═══ EXTRACT PROVIDED ═══

Question

Reverse complements in BWA

1

Entering edit mode

6.8 years ago

dp ▴ 50

I am aligning paired end reads to contigs from an assembly using BWA and it looks like I get different results if I use the contigs or their reverse complements. Does this make sense? Which result should I use since they are different?

alignment sequence reads • 3.3k views

ADD COMMENT • link 6.8 years ago by dp ▴ 50

1

Entering edit mode

Are you getting these differences only with multimappers? That'd be expected.

ADD REPLY • link 6.8 years ago by Devon Ryan 104k

0

Entering edit mode

Thanks @Devon. Why would that be the case, doesn't the aligner align both the read and it's reverse complement to the contig? If the forward sense read maps in multiple places wouldn't the reverse complement map to the same places?

Also - what is the best way to check this, I've been dumping the alignments to bam and I noticed the difference in a downstream application. When I check the bam file sizes I see a differnce of a few kilobytes, but I'm not sure how to find the specific alignments that are different.

ADD REPLY • link 6.8 years ago by dp ▴ 50

0

Entering edit mode

Of course, but the randomly returned alignment for multimappers wouldn't be the same, so the result you're seeing would be different. There's no point in actually checking this unless what you're seeing is differences in reliable (MAPQ >= 1 at least) alignments, since otherwise you're just seeing the effect of various random seeds.

═══

> _TASK TO CARRY OUT_:
Please answer these questions from the thread above on reverse complements in BWA.
1. What kind of reads are being aligned to the contigs?
2. How big a difference in bam file sizes is reported?
3. Which MAPQ values does the last reply give for reliable alignments?

═══ DATA SHOWN ═══

Relaxed surfaces of CdTe2Hg (P3m1)

Miller indices refer to the conventional cell with roughly a = 4.6 Å, c = 7.6 Å. A slab's termination, or an adsorbate's site, needn't be the most stable one. Unless it was free, the lattice is the bulk crystal's, which may come from another functional.

A (11-20) slab (7 Cd, 7 Hg and 14 Te atoms), relaxed in r2SCAN:
28
Lattice="7.6027 0 0 0 8.0339 0 0 0 28.2951" pbc="T T F"
Te 6.678 2.548 7.018
Te 2.852 5.468 6.993
Hg 4.093 3.128 7.78
Cd 0.265 4.908 7.813
Cd 7.538 1.382 9.431
Hg 3.705 6.617 9.401
Te 2.803 1.323 9.519
Te 6.596 6.709 9.529
Hg 3.749 2.686 11.838
Te 6.61 2.675 11.807
Te 2.797 5.374 11.813
Cd 7.541 5.362 11.846
Te 2.789 1.349 14.148
Cd 7.54 1.361 14.148
Hg 3.755 6.701 14.148
Te 6.605 6.71 14.148
Cd 7.541 5.362 16.449
Hg 3.749 2.686 16.457
Te 6.61 2.675 16.488
Te 2.797 5.374 16.482
Te 2.803 1.323 18.776
Te 6.596 6.709 18.766
Cd 7.538 1.382 18.864
Hg 3.705 6.617 18.894
Hg 4.093 3.128 20.515
Cd 0.265 4.908 20.482
Te 6.678 2.548 21.277
Te 2.852 5.468 21.302

A (10-10) slab (4 Cd, 4 Hg and 8 Te atoms), relaxed in r2SCAN with the first 8 atoms held:
16
Lattice="4.6384 0 0 0 7.6027 0 0 0 27.7698" pbc="T T F"
Te 0 2.845 11.207
Cd 0 7.597 11.207
Hg 2.319 3.807 12.546
Te 2.319 6.659 12.546
Te 2.319 2.845 15.224
Cd 2.319 7.597 15.224
Hg 0 3.807 16.563
Te 0 6.659 16.563
Te 2.319 3.024 6.96
Cd 2.319 0.453 7.897
Hg 0 3.569 8.455
Te 0 6.624 8.532
Te 0 2.828 19.246
Cd 0 7.486 19.293
Hg 2.319 4.295 19.886
Te 2.319 6.849 20.779

A (10-12) slab (12 Cd, 12 Hg and 24 Te atoms), relaxed in r2SCAN with the first 24 atoms held:
48
Lattice="9.2767 0 0 0 11.0609 0 0 0 30.9462" pbc="T T F"
Cd 0 1.331 11.783
Cd 4.638 1.331 11.783
Te 2.319 10.775 12.023
Te 6.958 10.775 12.023
Hg 0 5.897 12.712
Hg 4.638 5.897 12.712
Te 0 3.291 13.854
Te 4.638 3.291 13.854
Cd 2.319 9.475 14.544
Cd 6.958 9.475 14.544
Te 0 7.858 14.784
Te 4.638 7.858 14.784
Hg 2.319 2.98 15.473
Hg 6.958 2.98 15.473
Te 2.319 0.373 16.615
Te 6.958 0.373 16.615
Cd 0 6.557 17.305
Cd 4.638 6.557 17.305
Te 2.319 4.94 17.545
Te 6.958 4.94 17.545
Hg 0 0.062 18.234
Hg 4.638 0.062 18.234
Te 0 8.517 19.376
Te 4.638 8.517 19.376
Te 4.638 8.817 7.974
Te 0 8.875 8.242
Hg 0 0.412 8.456
Te 4.638 2.292 9.072
Te 0 2.938 9.302
Hg 2.566 9.157 9.653
Hg 6.711 9.157 9.653
Cd 2.664 4.003 9.848
Cd 6.612 4.003 9.848
Te 2.317 6.367 11.137
Te 6.96 6.367 11.137
Cd 2.363 3.735 20.119
Cd 6.913 3.735 20.119
Te 4.638 2.034 20.275
Te 0 2.115 20.259
Hg 2.338 8.236 21.073
Hg 6.938 8.236 21.073
Cd 0 0.152 22.237
Cd 4.638 0.096 22.284
Te 2.63 5.589 22.253
Te 6.647 5.589 22.253
Hg 0 5.575 22.374
Te 2.297 10.038 23.26
Te 6.98 10.038 23.26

═══

> _RESULT OF THIS TASK_:
1. Paired end reads.
2. A few kilobytes.
3. MAPQ >= 1 at least.